Left Foot, Right Foot

Many a premature obituary was provoked by Michael Foot’s announcement that he will not be standing for Parliament again. There was no dissension from the opinion that he is a learned, courteous and sincere man. Another thing provoked by the news would be a massive flutter in the ambitious hearts of all who hope to become a Labour MP in the near future, for down in his Blaenau Gwent constituency Tories are like a threatened species and Foot sits on a majority of nearly 28,000. As the late Richard Crossman pointed out in his Backbench Diaries, the comfort of an unassailable majority works wonders for an MP’s morale and has a perceptive influence on how the lucky Member views the topics and crises of the day. Whoever gets the Blaenau Gwent nomination will be one of the most comfortable and morale-full in the Commons.

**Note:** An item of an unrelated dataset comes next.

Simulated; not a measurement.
{"material": "TaSn₂ on Si(110)", "family": "metallic compounds on silicon and germanium", "design": {"semiconductor": "Si", "face": "(110)", "contact": "TaSn2"}, "name": "TaSn₂ on Si(110)", "semiconductor": "Si", "semiconductor_face": "(110)", "contact": "TaSn2", "contact_structure": "relaxed from COD 1527604", "contact_space_group": "Fddd", "spin": "none, so any magnetic order is left out", "terminating_element": null, "segregated_element": null, "method": "Periodic cells of alternating semiconductor and contact, each with two interfaces and its own orientation of the contact, which takes the strain. The learned potential PET-MAD chose each cell's endings and arrangement. Our DFT code then relaxed all but the semiconductor's middle in r²SCAN (PAW, 480 eV). A barrier joins r²SCAN's Fermi level to the bulk's HSE06 band edges through the electrostatic potential in that middle, with spin–orbit coupling in the valence edge. It and the interface energy are means of the cell's two interfaces. The interface energy is against the bulk semiconductor and the strained contact, whose strain energy is the learned potential's, at the chemical potentials given, which are in the middle of any range that is left free, and against the pure element for any added atoms. That with no reservoir has each cell at the potentials that favour it least, of those that the two crystals allow. A relaxation has settled once its forces are under 0.12 eV/Å and the next step promises under 0.03 eV, or once they are under 0.35 eV/Å and two steps have gained under 0.03 eV.", "check_against_measurements": {"summary": "This method failed its comparison with measurements on such contacts. Against published barriers of 12 compound contacts on Si and Ge, half of them sputtered nitrides and most with one reading, it was 0.30 eV off (root mean square). The difference between two contacts was 0.36 eV off, which is worse than the 0.26 eV of predicting none, and had the right sign in only 7 of 18 pairs that differ by 0.2 eV or more. Three of the nitrides, including the worst miss, had an amorphous layer at the interface, which the calculation lacks, but it fails without them too. SiGe and interface energies are unchecked. So these values are this method's, and aren't known to be a real contact's.", "properties": {}}, "notes": ["every interface is clean and at 0 K; the search lets the outer 3 to 4 Å of each crystal mix, which for a reactive metal can take up most or all of the contact, as that may be only 11 Å thick", "the search is short and can miss the lowest arrangement, and the barriers have no image lowering or band bending", "the k-mesh is shifted to leave out the zone's centre, so states at a band's very edge aren't sampled; a negative barrier means that the Fermi level lies in the band, and its size is rough", "VASP supplied the band edges' small steps from the k-mesh to the true extrema, and the spin–orbit shift"], "electron_barrier_eV": 0.58, "hole_barrier_eV": 0.54, "hse06_band_gap_eV": 1.12, "interface_energy_J_per_m2": 0.95, "interface_energy_with_no_reservoir_J_per_m2": 0.97, "values_are": "means over the cells", "cells_without_a_result": 0, "barrier_standard_error_eV": 0.07, "barrier_standard_error_is": "from the 0.14 eV by which such a contact's cells usually scatter", "chemical_potentials_against_the_elements_eV": {"Si": 0.0, "Ta": -0.11, "Sn": -0.06}, "cells": [{"contact_face": "(001)", "contact_strains_percent": [-2.0, -4.1], "area_angstrom2": 104.6, "formula": "Si137Sn40Ta26", "electron_barrier_eV": 0.74, "hole_barrier_eV": 0.38, "interface_energy_J_per_m2": 0.95, "rough_electron_barriers_at_the_semiconductors_upper_and_lower_faces_from_the_field_in_its_middle_eV": [0.83, 0.66], "k_mesh": [6, 2, 1], "largest_force_eV_per_angstrom": 0.116, "relaxation_settled": true, "thickest_mixed_layer_angstrom": 1.5, "contact_atoms": 66, "contact_atoms_over_3.6_angstrom_from_the_semiconductors": 34, "structure_from_the_learned_potential": {"lattice_angstrom": [[0.0, 5.44, 0.0], [-19.232, 0.0, 0.0], [0.514, -1.528, 39.22]], "species": ["Sn", "Sn", "Sn", "Sn", "Ta", "Ta", "Ta", "Ta", "Ta", "Ta", "Ta", "Ta", "Sn", "Sn", "Sn", "Sn", "Ta", "Si", "Si", "Si", "Si", "Si", "Si", "Si", "Si", "Si", "Si", "Si", "Si", "Si", "Si", "Si", "Si", "Si", "Si", "Si", "Si", "Si", "Si", "Si", "Si", "Si", "Si", "Si", "Si", "Si", "Si", "Si", "Si", "Si", "Si", "Si", "Si", "Si", "Si", "Si", "Si", "Si", "Si", "Si", "Si", "Si", "Si", "Si", "Si", "Si", "Si", "Si", "Si", "Si", "Si", "Si", "Si", "Si", "Si", "Si", "Si", "Si", "Si", "Si", "Si", "Si", "Si", "Si", "Si", "Si", "Si", "Si", "Si", "Si", "Si", "Si", "Si", "Si", "Si", "Si", "Si", "Si", "Si", "Si", "Si", "Si", "Si", "Si", "Si", "Si", "Si", "Si", "Si", "Si", "Si", "Si", "Si", "Si", "Si", "Si", "Si", "Si", "Si", "Si", "Si", "Si", "Si", "Si", "Si", "Si", "Si", "Si", "Si", "Si", "Si", "Si", "Si", "Si", "Si", "Si", "Si", "Si", "Si", "Si", "Si", "Si", "Si", "Si", "Si", "Si", "Ta", "Si", "Si", "Si", "Si", "Si", "Si", "Si", "Si", "Sn", "Sn", "Sn", "Sn", "Ta", "Ta", "Ta", "Ta", "Ta", "Ta", "Ta", "Ta", "Sn", "Sn", "Sn", "Sn", "Sn", "Sn", "Sn", "Sn", "Sn", "Sn", "Sn", "Sn", "Sn", "Sn", "Sn", "Sn", "Ta", "Ta", "Ta", "Ta", "Ta", "Ta", "Ta", "Ta", "Sn", "Sn", "Sn", "Sn", "Sn", "Sn", "Sn", "Sn", "Sn", "Sn", "Sn", "Sn"], "cartesian_positions_angstrom": [[-18.273, 3.575, -16.852], [-13.474, 0.833, -16.737], [-3.813, 0.912, -16.648], [-8.789, 3.621, -16.565], [-1.366, 2.189, -15.67], [-15.93, 4.896, -15.699], [-8.719, 0.856, -15.62], [-18.232, 0.863, -15.617], [-13.481, 3.585, -15.601], [-3.788, 3.626, -15.548], [-11.153, 2.103, -15.515], [-6.189, 5.149, -15.481], [-6.4, 2.498, -14.988], [-15.775, 2.203, -14.953], [-1.33, 4.855, -14.902], [-11.21, 4.803,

But back to those obituaries, which said so many nice things about Foot, among them that he will be sadly missed in Westminister not just for his sincerity and courtesy but also because he is something called a “great parliamentarian”. It is clear that “great parliamentarians” are pretty rare in all sorts of ways, for example a left-winger like Foot can be one and so can a right-winger like Enoch Powell. In fact between these two, who in theory should be sworn enemies until the end of time, there has long existed a state of mutual admiration. “He speaks beautiful English”, said Powell of Foot. “The greatest master of clear exposition of British post-1945 politics”, wrote Foot of Powell. Perhaps on the principle that it is not what you say that counts but how elegantly you say it, Great Parliamentarians stick together, offering the kind of speeches which bring MPs flocking from the tea-room and the bar. They know a lot about parliament’s history and its arcane procedural devices. They deeply respect its power to uphold the private property system on the basis of popular votes from the working class. The question is, whose advantage does this serve and what is its relevance in the case of the soon-to-be-ex-Member for Blaneau Gwent?  

Accustomed pose

Except for those who are aware of how capitalist politics tames its rebels—in the case of the Labour Party, moving them smoothly from left to right—it is strange to recall the revulsion which Foot once provoked, in his own party as well as among its opponents. Only Aneurin Bevan was considered to be wilder and more threatening among the bogey-men who would nationalise everything in sight and so undermine the nation’s morals that not a single Knightsbridge nanny would be safe. Foot was among the most restless and damaging of the critics of the Attlee government after the war, a moving influence in the operations of the Tribune Group which was named after the gadfly journal of which he became editor in 1948.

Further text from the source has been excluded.